We all hate it when we print a workbook that contains several dozen worksheets only to find out later that one worksheet had a column cut off or split to another page. Many of us have adopted the practice of checking the print area of each worksheet one by one to make sure this doesn’t happen. The problem is that you have to set the view to “Page Break Preview” for each worksheet. I have found a little trick to speed up that process.
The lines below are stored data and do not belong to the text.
Computed values

| compound | space group | method | remark | result |
|---|---|---|---|---|
| RbHgBrCl2 | Cmcm | HSE06 hybrid DFT | - | calculated smallest direct gap 3.07 eV; calculated band-gap energy (incl. SOC) 2.80 eV; calculated lowest direct bandgap including spin-orbit interaction 2.95 eV |
| HfPdAuIn | F4̄3m, No. 216 | r2SCAN meta-GGA | - | calculated E_gap 0.00 eV |
| EuCrAmZrO₆ | F4̄3m, No. 216 | r2SCAN+U | - | Eu-projected spin moment magnitude from a calculation with spin-orbit coupling 6.59 μ_B; Cr-projected spin moment magnitude from a calculation with spin-orbit coupling 2.33 μ_B; Am-projected spin moment magnitude from a calculation with spin-orbit coupling 5.95 μ_B; total spin magnetic moment with spin-orbit coupling 15.82 μB per formula unit |
| Cs₃BiV₂O₈ | P3̄m1, No. 164 | r2SCAN shifted to the HSE06 gap + spin-orbit coupling | - | refractive index perpendicular to the c axis at 589 nm 2.05; index of refraction along c at a wavelength of 589 nm 2.03 |
| ordered BeTe₀.₆Se₀.₄ | I4̄m2, No. 119 | r2SCAN meta-GGA | - | incompressibility 66 GPa |
| K₂CaUSe₄ | P2/m, No. 10 | r2SCAN+rVV10 | - | density 4.74 g/cc |
| CaLaNiCu | Amm2, No. 38 | r2SCAN meta-GGA | - | formation energy from the elements -0.16 eV per atom |
| Sr₂Ni₃CuGe₂ | P3m1, No. 156 | r2SCAN meta-GGA | - | shear modulus G 35.8 GPa; Young's modulus E 92.9 GPa; negative ratio of transverse to axial strain 0.30; density 6.02 g/cc; bulk modulus (K) 72.9 GPa; AU 2.5 |
| Ba₃Y₂ReO₉ | P3̄m1, No. 164 | HSE06 hybrid DFT | - | calculated smallest direct gap 1.39 eV |
| Rb₂Se₃ | Cmc2₁, No. 36 | r2SCAN+rVV10 shifted to the HSE06 gap | - | na(589 nm) 3.31; refractive index at 589 nm for light polarized along b 2.11; index of refraction along c at a wavelength of 589 nm 2.40 |
| K₂La(NO₃)₅·2H₂O | Fdd2, No. 43 | r2SCAN meta-GGA | - | La NQCC (absolute value) 10.7 MHz; max. NQR freq. (La) 2.22 MHz |
| (AsCl₄)(AsF₆) | P4/n, No. 85 | r2SCAN+rVV10 | - | fluorine 2p occupation number per atom 5.6; normalized first moment of the occupied F 2p projected density of states about the VBM -1.87 eV |
| Ta₄Nb₄W | I4/mmm, No. 139 | r2SCAN meta-GGA | - | DOS at EF with SOC 1.15 per eV per atom; atomisation energy per atom including spin-orbit effects 7.04 eV per atom |
| CrS₂IO₈ | C2/m, No. 12 | r2SCAN+U | - | conduction-band density-of-states effective mass 4.2 mₑ; NC (300 K) 2.1e+20 cm⁻³; splitting between the lowest CB and the next like-spin CB 0.03 eV; mh* 5.1 mₑ; valence band DOS mass 7.7 mₑ; Nv at room temperature 5.3e+20 cm⁻³ |
| Rb₃NdAc₂S₆ | C2/m, No. 12 | r2SCAN+rVV10 | 4f levels left out | ΔE_hull 5 meV/atom; density 4.63 g/cc |
| Sn(OH)Br | C2/m | r2SCAN+rVV10 | - | ΔE_hull 6 meV/atom; atomization energy per atom 3.61 eV per atom; density 4.88 g/cc; formation energy per atom including spin-orbit coupling -1.070 eV per atom |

crystal & symmetry & case & method & result \\
\hline
strontium bismuth copper sulfide (SrBiCuS3) & Pnma, No. 62 & - & r²SCAN & shear modulus G 26.9 GPa; Young's modulus of elasticity 68.7 GPa \\
Si24O47 & P2 & - & r2SCAN+rVV10 & density ρ 2.34 g/cm^3; ΔE vs. competing phases 50 meV atom⁻¹; cohesive energy per atom 6.50 eV per atom \\
TiWAl2 intermetallic & I4/mmm, No. 139 & - & r²SCAN & √⟨v_F²⟩ 5.12 10⁵ m/s; unscreened plasma frequency along a 3.97 eV; ωp (E ∥ b) 3.97 eV; intraband plasma frequency for c-axis polarisation 5.82 eV \\
Mg5Pd6Bi intermetallic & P4/mmm, No. 123 & - & r²SCAN & E_f -0.62 eV per atom \\
TiAgAl intermetallic & P2/m, No. 10 & - & r²SCAN & E_f -0.24 eV per atom \\
Ra3Hf8N12 & P-3m1 & - & r²SCAN & incompressibility 154 GPa \\
Sc2InGe2 & P4/mbm & (100) surface & r²SCAN & workfunction 4.06 eV \\
nickel cobalt tin telluride (NiCo3Sn6Te6) & R-3, No. 148 & (10-11) face & r²SCAN & γ_surf 0.56 J/m² \\
mercury zinc beryllium telluride (HgZn2BeTe4) & P-42m, No. 111 & (110) face & r2SCAN+rVV10 & γ_surf 0.39 J/m² \\
Ta7Nb6Te26 & R-3c & - & r2SCAN+D4 & E_f -0.45 eV per atom \\
AuGa31As8P24 & R3m, No. 160 & - & r2SCANh & volume 20.8 A^3/atom \\
CsRbAgNbS4 & C2/c, No. 15 & - & r2SCAN+rVV10 & E_f -1.21 eV per atom \\
Mn8Sb16O33 & Pm, No. 6 & - & r2SCAN+U & magnetic moment per atom 0.00 μ_B/atom \\
Y2Hf3CN4 & R-3m & (10-110) surface & r²SCAN & r2SCAN E_ads(NH3, molecular) -0.75 eV \\
SrCoGa6 intermetallic & P4/mmm, No. 123 & (111) face, nonmagnetic calculation & r²SCAN & γ_surf 1.09 J/m² \\
ordered Ga0.5Al1.5Te3 & P2_1, No. 4 & - & DD-r2SCANH with spin-orbit coupling & Eg^dir − Eg (DD-r2SCANH) 0.40 eV \\
Mg5RhPd5Bi intermetallic & P4/nmm, No. 129 & (001) face & r²SCAN & r2SCAN E_ads(H2S, molecular) -0.17 eV \\
Mg7Ru2O9 & P-31m & - & r²SCAN & incompressibility 183 GPa \\
cesium titanium tantalum sulfide (CsTiTa2S6) & P6_3/mcm, No. 193 & (0001) face & r²SCAN & γ_surf 0.21 J/m² \\
silver telluride (AgTe) & Pmmn, No. 59 & (101) face & r2SCAN+D4 & workfunction 4.64 eV \\
niobium thallium telluride (Nb5Tl2Te2) & P4/mmm, No. 123 & - & GGA-PBEsol & E_f -0.17 eV per atom \\
NiTeSe & P3m1, No. 156 & (0001) face, nonmagnetic calculation & r2SCAN+rVV10 & γ_surf 0.33 J/m² \\
vanadium tungsten oxide (V2W2O11) & Pnma, No. 62 & - & r²SCAN & incompressibility 25 GPa \\
barium chromium phosphide (Ba3Cr4P4) & I4/mmm, No. 139 & - & HSE & theoretical energy band gap 0.00 eV \\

First-principles data

According to PBE, orthorhombic ruthenium zinc boride (RuZnB4) (No. 25) has a lattice constant a of 2.844 Å, a lattice constant b of 4.768 Å, a lattice constant c of 4.072 Å, a density of 6.306 g/cm³, a mean distance to the nearest neighbour of 1.896 Å and a shortest distance between two atoms of 1.726 Å.
At the PBE level, a neutral Mo vacancy (next to 3 Se and 3 Te) in Mo2SeTe3 (P3m1) (24-atom cell) shows a calculated gap between filled and empty levels of 0.000 eV.
According to PBE, a neutral Pb monovacancy in monoclinic MgPb2S2Se (No. 12) (30-atom supercell, referenced to the pure elements) has a formation energy of 1.9 eV.
According to r2SCAN, a neutral native C interstitial in monoclinic SnSi5C6 (No. 5) (36 atoms per supercell) has a net spin moment of the cell of 2 μB and a largest spin moment on one atom of 0.427 μB.
At the MACE-MPA-0 (machine-learned potential) level, a N atom occupying an O lattice site (next to 2 Ta) in monoclinic tantalum niobium oxide (TaNbO5) (No. 6) (1 in every 20 substituted) (remark: doubtful) shows a substitution energy of 4.8 eV.
At the EAM (force field) level, orthorhombic intermetallic Co3NiCu (No. 44) shows a bulk modulus of 167 GPa.
At the r2SCAN level, a Na atom occupying a K lattice site in perovskite potassium magnesium fluoride (1 in every 7 substituted) shows a lattice constant a of 3.958 Å, a mean distance from the doped site to its 12 nearest neighbours of 2.768 Å and a change in volume per atom of -1.005 %.
In the lab, HfO2 (P21/c) shows a volume of 11.53 Å³/atom (diffraction). According to PET-OMAD-S+D3(BJ) (machine-learned potential), trigonal hafnium oxide (No. 164) has a volume of 13 Å³/atom.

Calculated properties

[r2SCAN+rVV10] zinc-blende CaTe, (110)-oriented surface: valence band maximum below the vacuum level = 5.4 eV
[r2SCAN+rVV10] CdSb2O6 in P-31m, (0001) surface: valence band maximum below the vacuum level = 7.4 eV
[r2SCAN+rVV10] Cr2F5 in C2/c, (100)-oriented surface: valence band maximum below the vacuum level = 5.0 eV
[r2SCAN+rVV10] sulvanite-type Cu3TaSe4, (100)-oriented surface: valence band maximum below the vacuum level = 4.7 eV
[DFT (r2SCAN)] ZnMnO3 in R-3, (0001) surface: valence band maximum below the vacuum level = 6.1 eV
[DFT (r2SCAN)] Ra5Ta4O15 in P-3m1, (0001)-oriented surface: valence band maximum below the vacuum level = 4.8 eV
[DFT (r2SCAN)] Ga2SbP in I-42d, (110) surface: valence band maximum below the vacuum level = 5.1 eV
[r2SCAN+rVV10] Ho2CF2 in P-3m1, (0001)-oriented surface (remark: 4f levels left out): valence band maximum below the vacuum level = 4.1 eV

Computed values

According to PBEsol, monoclinic AuFeSb4 (space group P21/c) has a DOS near EF (about ±0.4 eV) of 0.629 states/eV per atom. According to r2SCAN, Hf substituting for Gd (HfGd) (site 1 of 2) in cubic gadolinium(III) oxide (1 in 16) (remark: doubtful) has a total spin magnetic moment of the cell of 105 μ_B and a largest single-site spin moment (m_max) of 6.923 μ_B.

- Ruddlesden-Popper Sr2HfO4 (space group #139): r²SCAN lowest optical phonon frequency at Γ (imaginary shown as negative) 74.88 1/cm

To set the view for all worksheets at once:

  1. Click on the first tab in the workbook.
  2. While holding SHIFT, click on the last tab in the workbook.
  3. On the ribbon, go to the View tab and click “Page Break Preview”
    SS-2010.07.28-15.17.08
  4. OR click on the Page Break Preview button at the bottom of the screen (next to the zoom slider)
    SS-2010.07.28-15.18.17
  5. For good measure, zoom out to around 50%
  6. Currently, the tabs are selected in a group. Before doing anything else, go back to single-worksheet mode.
    1. If ALL tabs are selected: click on one of them.
    2. If only some of the tabs are selected: click on an unselected tab.
    3. You’ll be safe when the title bar no longer contains the “[Group]” as shown below:
      SS-2010.07.28-15.23.51b

Now all of the worksheets should be in Page Break Preview mode. Now you may check each worksheet’s print area.

SS-2010.07.28-15.20.07b 

Click and drag the blue lines to change the print area.